In this new world order, everything is an island unto itself. Alliances are unpredictable and aesthetically opportunistic: a piece of New Zealand coastline next to Middle Eastern desert next to European Alps.
The name Terra Firma Incognita suggests that the known world remains, in some sense, unknowable. “We know the world as we know ourselves,” Wegner says, “in pieces that don’t quite add up.” Both abstract and concrete, analog and crudely digital, Terra Firma Incognita suggests a world gone dangerously awry.
Wegner’s work has been the subject of recent solo exhibitions in New York, Tokyo, Berlin and Los Angeles.

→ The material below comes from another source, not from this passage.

SCAN+rVV10 gives In substituting for Fe in D019 Fe3Sn [P63/mmc] (1 in 18) (remark: doubtful: it includes the strain energy of another functional's geometry) a substitution energy of 1.22 eV.
HSE12 predicts that the (001) surface plane of NbPtSi [Pnma, No. 62] (7.4 Å thick layer) has a calculated band-gap energy of 0.00 eV.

His paintings, artist’s books, drawings, sculptures and photographs can be found in the permanent collections of the Guggenheim Museum, New York; The Museum of Modern Art, New York; the Museum of Contemporary Art, Los Angeles and The Yale University Art Gallery, among others. In February, the San Francisco Museum of Modern Art unveiled a major new commission by Wegner. The creator of eight limited-edition artist’s book, Wegner is himself the subject of a recent monograph, P,E,T,E,R,W,E,G,N,E,R, published by W.L. Griffin Editions/Los Angeles.